For the Minister’s information, I, too, wondered what the acquisition of land referred to. I therefore spoke to environmental bodies in Wales, who informed me that the sort of things that could, for example, be used in such cases, would be sea defence issues, flood plains, and wetland area developments. Was that what he also had in mind?
I am grateful to my hon. Friend for her comments, which are helpful. In the number of Committees that I have attended in my four years in the House, there tend to be moments when we have short debates about words, and this has been one of the more interesting ones. However, I hope that we have now explored the vocabulary sufficiently to be able to move on.
I pay tribute to my hon. Friend for the research and work that she has done in preparation for attending the Committee, including talking to some local bodies. I am sure that the ideas and schemes that they have come up with and to which the provision might apply would be the kind of thing that we would want to give Natural England the room to explore, so that it could respond to the local requirements that she has found in her constituency. I hope that we have discussed the matter sufficiently for the Committee to support the inclusion of the clause in the Bill.
I apologise for intervening again on the Minister, but I remain unhappy about the compulsory powers that are contained in the clause. As the Minister said, the Countryside Agency has not used those powers in the past, so why do we need them now?
On the question of the National Trust, I want to say that it does give up land. In my constituency, it had to give up some land to allow a bypass to be built. The National Trust formally objected to the proposed route, but when the inspector in the public inquiry ruled that the route should go partly through land owned by the National Trust, it conceded the point in the interests of the community that was to be bypassed. I ask the Minister to undertake to re-examine the issue to ensure that those powers are not just being put in because Sir Humphrey would like them to be included—just in case they might be useful one day—and that they really are needed. Perhaps the Minister could review that matter before the Bill returns to the House on Report.

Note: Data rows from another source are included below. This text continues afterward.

Simulation summary

According to ωB97M-V/SMD//B3LYP-D4 with 12 explicit outer waters, [Ti(C7H4O3)(OH)2(H2O)2] (solvent: water) (octahedral, singlet, ligand bound by 1 carboxyl O and 1 phenolic O; ligand, in any protonation state: salicylate) has a summed IAO partial charge of the outer waters of 0.18 e.
At the ωB97M-V/SMD//B3LYP-D4 with 12 explicit outer waters level, [Ru(C3H2O4)(H2O)4] (solvent: water) (octahedral, singlet, ligand bound by 2 carboxyl O; ligand, in any protonation state: malonate) shows a summed IAO partial charge of the outer waters of 0.08 e.
According to ωB97M-V/SMD//B3LYP-D4 with 12 explicit outer waters, [Fe(C2H6O7P2)(H2O)5]⁺ in aqueous solution (octahedral, sextet, ligand bound by 1 phosphoryl O, protonated at alcohol O and phosphoryl O ×2; ligand, in any protonation state: 1-hydroxyethane-1,1-diphosphonate) has a summed IAO partial charge of the outer waters of 0.46 e.
According to ωB97M-V/SMD//B3LYP-D4 with 12 explicit outer waters, aqueous [VOF4(OH)]²⁻ (octahedral, singlet) has a summed IAO partial charge of the outer waters of -0.41 e.
At the ωB97M-V/SMD//B3LYP-D4 with 12 explicit outer waters level, [Mn(O2)(H2O)4]⁺ in aqueous solution (octahedral, quintet, ligand bound by 2 O; ligand, in any protonation state: peroxide) (remark: spin-contaminated) shows a summed IAO partial charge of the outer waters of 0.43 e.
According to ωB97M-V/SMD//B3LYP-D4 with 12 explicit outer waters, the [RuF3(OH)3]²⁻ dianion in the aqueous phase (octahedral, triplet) has a summed IAO partial charge of the outer waters of -0.50 e.
At the ωB97M-V/SMD//B3LYP-D4 with 12 explicit outer waters level, [In(HO2)2(H2O)4]⁺ in aqueous solution (octahedral, singlet, ligand bound by 2 O, protonated at O ×2; ligand, in any protonation state: peroxide) (remark: a structure keeps a stray imaginary mode) shows a summed IAO partial charge of the outer waters of 0.42 e.
According to ωB97M-V/SMD//B3LYP-D4 with 12 explicit outer waters, the aqueous species Ce(NH3)(OH)(H2O)7³⁺ (capped square antiprismatic, singlet) has a summed IAO partial charge of the outer waters of 0.80 e.
According to ωB97M-V/SMD//B3LYP-D4 with 12 explicit outer waters, [Pb(HO2)(OH)(H2O)2] (solvent: water) (seesaw, singlet, ligand bound by 1 O, protonated at O; ligand, in any protonation state: peroxide) has a summed IAO partial charge of the outer waters of -0.20 e.
According to ωB97M-V/SMD//B3LYP-D4 with 12 explicit outer waters, the [CrF5(H2O)]²⁻ dianion in the aqueous phase (octahedral, quartet) has a summed IAO partial charge of the outer waters of -0.40 e.
According to ωB97M-V/SMD//B3LYP-D4 with 12 explicit outer waters, [Mn(C3H2O4)(H2O)4] (solvent: water) (octahedral, sextet, ligand bound by 2 carboxyl O; ligand, in any protonation state: malonate) has a summed IAO partial charge of the outer waters of 0.02 e.
According to ωB97M-V/SMD//B3LYP-D4 with 12 explicit outer waters, the [Zr(C2O4)(H2O)6]2+ cation in aqueous media (dodecahedral, singlet, ligand bound by 2 carboxyl O; ligand, in any protonation state: oxalate) has a summed IAO partial charge of the outer waters of 0.71 e.
According to ωB97M-V/SMD//B3LYP-D4 with 12 explicit outer waters, [Ga(NO3)2(H2O)4]⁺ in aqueous solution (octahedral, singlet, ligand bound by 2 O; ligand, in any protonation state: nitrate) has a summed IAO partial charge of the outer waters of 0.53 e.
At the ωB97M-V/SMD//B3LYP-D4 with 12 explicit outer waters level, [Ni(CH2N5)(OH)(H2O)4] (solvent: water) (octahedral, triplet, ligand bound by 1 ring N; ligand, in any protonation state: 5-aminotetrazolate) shows a summed IAO partial charge of the outer waters of -0.14 e.
At the ωB97M-V/SMD//B3LYP-D4 with 12 explicit outer waters level, aqueous [VO2Cl2]⁻ (tetrahedral, singlet) shows a summed IAO partial charge of the outer waters of -0.19 e.
According to ωB97M-V/SMD//B3LYP-D4 with 12 explicit outer waters, the [Ti(C6H7O7)(OH)(H2O)3]2+ cation in aqueous media (octahedral, singlet, ligand bound by 1 alcohol O and 1 carboxyl O, protonated at carboxyl O ×3; ligand, in any protonation state: citrate) has a summed IAO partial charge of the outer waters of 0.89 e.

First-principles data

Crystal; Space group; Case; Functional; Remark; Result
wurtzite AlN; -; Si interstitial defect; r²SCAN; the guest may have taken a host atom's site; Si–N nearest-neighbour bond length for charge +4 1.69 Å
bare (111) face of copper; -; reaction Mo(MeCp)(CO)2(NO) → Mo(MeCp)(CO)2* + NO* (Mo(MeCp)(CO)2(NO) = dicarbonyl(methylcyclopentadienyl)(nitrosyl)molybdenum), 0.88 nm² surface unit cell; RPBE//r2SCAN+rVV10; "not checked against measurements; a structure isn't fully relaxed"; reaction energy from the separated reactants to the adsorbed products 1.39 eV
gas-phase reaction CH2CHI → C2H2 + HI; -; -; transition-state theory on ωB97M-V//PBE0-D3(BJ) with Lindemann falloff; "this method missed its lab check on main-group rates; spin-contaminated"; log10 of the pressure-dependent rate constant in s⁻¹ at 300 °C and 100 Pa of N2 -10.4
individual Zr atom on free-standing graphene with a pore-6 defect (six atoms of one ring removed) and 6 N substitutionals on the rim sites; -; -; rev-vdW-DF2 on r2SCAN+rVV10 geometries; the same calculation in r2SCAN+rVV10 missed its lab check; "depth of the deepest binding site below the free-atom energy (positive if bound) 8.45 eV; energy relative to an adatom on the pristine sheet at its deepest site -6.30 eV"
gaseous SiH2F2; -; name: difluorosilane; ωB97M-V//ωB97X-D3(BJ); "not checked against measurements; the ion is at best metastable"; vertical detachment energy of the anion 1.46 eV
HfZrO4; Pc; interstitial N, polar orthorhombic phase, Hf and Zr in alternate (001) planes, charge -2, spin 1/2, about C1 symmetry, nucleus: Zr with 7 O at 2.08 to 2.49 Å and 1 N at 2.27 Å, 2.27 Å from the atom with the most spin; PBEsol on HSE06 geometries; this charge is never the stable one; "e²qQ/h (⁹¹Zr) -30.5 MHz; integrated spin magnetization in the atom's Voronoi volume 0.004 electrons"
loss of one H atom from adsorbed NHN to the Ir(111) surface, leaving N2* and H*; -; -; rev-vdW-DF2; "this method missed its lab check; the saddle is mainly another motion than the bond's breaking"; forward activation barrier from the adsorbed reactant 0.66 eV
amorphous Si3N4 with 4.3 NH2 and 4.3 NH per 100 Å² of surface; -; "tetrakis(tert-butoxo)hafnium adsorbed on a full inhibitor layer of acetic acid (bound by AcOH + NH2* → C2H3O2* + NH3; 4.3 per nm²), less one molecule per cell,, 1.16 nm² surface unit cell"; transition-state theory on r2SCAN+rVV10; "not checked against measurements; crowded by its periodic images; one patch of a glass that a learned potential made; the slab has a lower form; with estimated vibrations"; "Arrhenius activation energy Ea,des for desorption of the intact molecule, T = 250 °C 1.24 eV; log10(A_des / s⁻¹) for molecular desorption at 250 °C 24.6; log10 of the molecular desorption rate constant in s⁻¹ at 150 °C 9.8; log10 of the molecular desorption rate constant in s⁻¹ at 250 °C 12.6"
amorphous Y2Si2O7; -; reaction Y-O + H2O → Y-OH + H-O of one molecule with one Y-O bond, at one 2.32 Å bond picked for a low transition state, with the attacked Y bonded to 8 O, and the leaving O to 1 Si and 2 Y at angles of 100° and 163° to the bond; r2SCAN on r2SCAN+rVV10 geometries; "barely checked against measurements; a learned potential made the glass; other bonds change too; probably about 0.2 eV too low, to judge by coupled cluster on molecules; the search is unsure in glasses with a metal; the attacked bond doesn't fully break"; "saddle-point energy (isolated molecule + pristine glass taken as zero) -0.88 eV; reaction barrier measured from the molecule's most stable state beside the bond 0.60 eV"
interstitial hydrogen at the (113)[1-10] Σ11 symmetric tilt grain boundary of fluorite NiSi2; -; energetically preferred site, 0.72 nm² of boundary area per solute atom; r²SCAN; -; "shortest H–Si interatomic distance involving the solute 1.51 Å; Bader partial charge of the H impurity atom -0.65 e; site volume of the H solute from Voronoi tessellation 11.8 Å³"
Si dangling bond with two C back-bonds and one N back-bond near the nitridated SiO2/4H-SiC(11-20) interface; -; 0.6 Å into the 4H-SiC from interface 1, total charge 0, reaction: Si-H → bare Si + H in a nearby bond; HSE06 + transition-state theory with a kT/h prefactor; "one path at one site in one model; the bonds that change differ from those named; this method missed its lab check"; "log10(k_forward [s⁻¹]), ZPE included, at 125 °C -27.5; log10(k_forward [s⁻¹]), ZPE included, at 400 °C -10.8; log10 of the reverse-reaction rate per second with zero-point vibrational energy correction, 125 °C 6.4; log10 of the reverse-reaction rate per second with zero-point vibrational energy correction, 400 °C 9.3"
wurtzite-type AlN with gallium substituted on 16.7% and yttrium on 16.7% of the cation sites; -; no applied stress, one SQS realization with cell contents Al32Ga8Y8N48; LDA; -; vL along c at constant D 8.59 km s⁻¹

I would say yes and no to the hon. Gentleman. Yes, I am happy to seek clarification for him about the National Trust. I suspect that there are legal reasons relating to how it was set up by Act of Parliament that would prevent us from easily applying compulsory purchase orders to it, but when I said that the land could not be sold, that may not have been accurate. I will seek advice on the matter and write to the hon. Gentleman and to other members of the Committee to clarify the position.
I will, of course, reflect on everything that is said in the Committee, but in respect of reflecting on whether we need this provision, I remain persuaded at present that the situation that I used as an example, in which the owner of land was untraceable, applies. Such situations may arise.
Perhaps I will have to reflect on that matter, because the hon. Gentleman has gone into an area with which I am less familiar. I hope that we have now been able to discuss this matter enough to make progress, on the basis that if there are issues that he has raised that I need to write to him about or return to at a later stage, I will do so.